According to the document excerpt below on water use in California, by what percentage are consumers being asked to cut back their water usage?

● **Document excerpt**
↓

Currently, agriculture consumes most of the output of the state's vast water engineering projects, especially to irrigate the Central Valley. This has not been helped by the farmers growing monocrops that are not suited to the area's environment, such as fruit and rice.
For God's sake, they're growing monsoon crops in what is naturally a desert!
Now these same farmers are drilling ever-deeper wells that are draining the aquifers beneath them at pace greater than their recharge rate. As a result, household wells are going dry, the river is dust, and consumers are being asked to cut back water usage by 25%.
But you cannot fight a drought in this manner when residential water use makes up barely 14% of statewide water consumption.
Like most resource crises, California has more than enough water to supply itself, but the problem lies in distribution. Too much is available for agriculture, and too little is available for the people.
Californian water, even in these drought years, is plentiful, but due to legal strictures, a generous use of it languishes in the very sight of its supply.
Efficient distribution cannot be achieved until the arcane system of riparian rights for agriculture is abolished, and water is recognized as a truly public resource.
The solution to the crisis must be political as much as environmental.
> For God's sake, they're growing monsoon crops in what is naturally a desert!
This is misleading. Most of California, and even most of the Central Valley specifically, is not a desert. The southern part of the central valley is naturally quite dry, but even that is generally considered a semidesert.
None of this is to say that California shouldn't address how, where, and why water is being used for agriculture, but they cries of "They're irrigating a desert" are a distraction at best.
Even if it’s not a desert, it’s also clearly not an environment suited to growing many of these crops without heavy irrigation.
If we priced water appropriately, low-value high-water-use crops like rice, cotton, and alfalfa, which really have no business being grown at the expense of draining our reservoirs and aquifers, would be priced out of production, and the land could be devoted to more valuable or less water intensive crops.
Of course I read the article. It is suggesting making local decentralized use of naturally occurring rainwater rather than relying on California's water system. My suggestion is that it is a poor solution because:
1. It has limited feasibility given the amount of rainfall in the area and investment required to create infrastructure to gather, process, and store.

↑

● **Information provided**
↓

{"formula": "PtAg", "sg": "#187", "xc": "SevenNet-0 (machine-learned potential)", "formation energy [eV per atom]": -0.03}
{"formula": "RbCdIrBr4Cl2", "sg": "C2", "xc": "r2SCAN", "formation energy [eV per atom]": -1.16}
{"formula": "Ag4IClBr2", "sg": "#82", "xc": "WC", "hole mass (harmonic mean over directions) [m_e]": 0.493}
{"formula": "W2InGaO8", "sg": "#44", "xc": "LDA", "remark": "doubtful: it includes the strain energy of another functional's geometry", "formation energy [eV per atom]": -2.19}
{"formula": "KTlInTaSe4", "sg": "I222", "xc": "PBEsol", "transverse speed of sound in a polycrystal [km/s]": 1.038, "elastic Debye temperature [K]": 112.3}
{"formula": "Cu2ZnGeS2Se2", "sg": "Fmm2", "xc": "LDA", "formation energy [eV per atom]": -0.47}
{"formula": "SrCaS2", "sg": "#123", "case": "+3% biaxial strain in (001), no Poisson relaxation", "xc": "r2SCANh", "theoretical band gap [eV]": 3.55}
{"formula": "In3GaTe2SeS", "sg": "Cm", "xc": "rVV10", "shear modulus (Hill average) [GPa]": 11.30, "Young's modulus (Hill average) [GPa]": 29.25, "highest zone-centre vibration of the computed cell [cm⁻¹]": 260.1, "energy of mixing from In3GaTe2Se2 and In3GaTe2S2 in the Cm structure [meV/atom]": -1.104, "Poisson's ratio (Hill average)": 0.294}
{"formula": "CsPbBiBr6", "sg": "#149", "xc": "r2SCAN", "theoretical smallest direct gap [eV]": 3.525}
{"formula": "Tl2Al2SeTe3", "sg": "#156", "xc": "rVV10", "formation energy [eV per atom]": -0.22}
{"formula": "ScRuSi", "sg": "P-62m", "xc": "r2SCAN", "formation energy [eV per atom]": -0.98}
{"formula": "Ge6SiC", "sg": "R3m", "case": "-1% uniaxial strain along [0001]", "xc": "MS-B86bl", "theoretical band gap [eV]": 0.00}
{"formula": "HfPt3S8", "sg": "#164", "case": "under biaxial strain of -3% in the (0001) plane", "xc": "MACE-MPA-0+D3(BJ) (machine-learned potential)", "lowest optical phonon at the zone centre (negative if imaginary) [cm⁻¹]": 15.35}
{"formula": "infinite-layer SrCuO2", "xc": "PBEsol", "density of states within about 0.2 eV of the Fermi level [states/eV per atom]": 0.180, "mean Fermi velocity [10⁵ m/s]": 6.701}
{"formula": "MgZr3", "sg": "#25", "xc": "PBEsol", "bulk modulus [GPa]": 81}
{"formula": "SrAg2Cu", "sg": "#160", "xc": "PBEsol", "lowest optical phonon at the zone centre (negative if imaginary) [cm⁻¹]": 67.68, "resistivity from phonons at 300 K (in the basal plane) [μΩ cm]": 8.481, "resistivity from phonons at 300 K (along c) [μΩ cm]": 23.55, "electron-phonon coupling constant λ": 0.291, "electrons' mean free path at 300 K [nm]": 13.42}
{"formula": "Pd2AuAl3", "sg": "#123", "case": "in the unit cell of Pd2NiAl3", "xc": "r2SCAN", "resistivity from phonons at 300 K (in the basal plane) [μΩ cm]": 5.784, "resistivity from phonons at 300 K (along c) [μΩ cm]": 6.764, "electron-phonon coupling constant λ": 0.336, "electrons' mean free path at 300 K [nm]": 19.46}
{"formula": "La3Au3SbAs2H3", "sg": "#146", "xc": "HSE06", "density [g/cm³]": 9.131, "mean distance to the nearest neighbour [Å]": 2.187, "lattice constant a [Å]": 7.657, "lattice constant c [Å]": 13.78, "mean distance from As to its 3 nearest neighbours [Å]": 2.590, "mean distance from Sb to its 3 nearest neighbours [Å]": 2.764}
{"formula": "MgYIr2Ga2", "sg": "#164", "xc": "HSE06", "theoretical band gap [eV]": 0.00}
{"formula": "NiAu3", "sg": "#123", "case": "under biaxial strain of -4.5% in the (001) plane", "xc": "HSE06", "lowest optical phonon at the zone centre (negative if imaginary) [cm⁻¹]": 60.32}
{"formula": "Ta2Si", "sg": "I4/mcm", "case": "+1.2% uniaxial strain along [100]", "xc": "MACE-MPA-0 (machine-learned potential)", "remark": "without LO-TO splitting", "highest zone-center phonon frequency [cm⁻¹]": 372}
{"formula": "Cs2SrF4", "sg": "#139", "xc": "HSE06", "lattice constant a [Å]": 4.765, "lattice constant c [Å]": 15.03, "density [g/cm³]": 4.179, "mean distance to the nearest neighbour [Å]": 2.528, "shortest distance from F to its first shell of neighbours [Å]": 2.383, "longest distance from F to its first shell of neighbours [Å]": 2.406}
{"formula": "HfCrSi2C4", "sg": "#156", "xc": "HSE06", "volume [Å³ per atom]": 11.9}
{"formula": "CaSc2Pd3", "sg": "#123", "xc": "SevenNet-l3i5 (machine-learned potential)", "lowest optical phonon at the zone centre (negative if imaginary) [cm⁻¹]": 44.49}
{"formula": "KScTe2", "sg": "#194", "xc": "r2SCAN", "remark": "without LO-TO splitting", "highest zone-center phonon frequency [cm⁻¹]": 248}
{"formula": "Zr2Ti3VC6", "sg": "P4/mmm", "xc": "r2SCAN", "lattice constant a [Å]": 3.161, "lattice constant c [Å]": 13.23, "density [g/cm³]": 5.641, "mean distance to the nearest neighbour [Å]": 2.140}
{"formula": "Zr4C2SbTe", "sg": "#187", "xc": "rev-vdW-DF2", "volume [Å³ per atom]": 18.3}
{"formula": "MgGeN2", "sg": "#160", "xc": "HSE06", "lowest optical phonon at the zone centre (negative if imaginary) [cm⁻¹]": 162.2}
{"formula": "H", "sg": "#194", "case": "under 4 GPa", "xc": "PET-MAD-S 1.6+D3(BJ) (machine-learned potential)", "lowest optical phonon at the zone centre (negative if imaginary) [cm⁻¹]": -376.3}
{"formula": "Sn2As2Te5", "sg": "P-3m1", "case": "-1% biaxial strain in the (0001) plane", "xc": "rVV10", "volume [Å³ per atom]": 31.0}
{"formula": "cinnabar (HgS)", "sg": "P3221", "case": "+1.6% biaxial strain in the (11-20) plane, other dimensions held", "measured": "unstrained HgS (cinnabar, P3121): highest zone-centre phonon 347.6 cm⁻¹ (powder, Raman spectroscopy)", "xc": "rVV10", "remark": "without LO-TO splitting", "highest zone-center phonon frequency [cm⁻¹]": 312}
{"formula": "SnZnSe2", "sg": "#160", "xc": "r2SCAN+rVV10", "volume [Å³ per atom]": 27.1}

↑

● **Your solution**
25%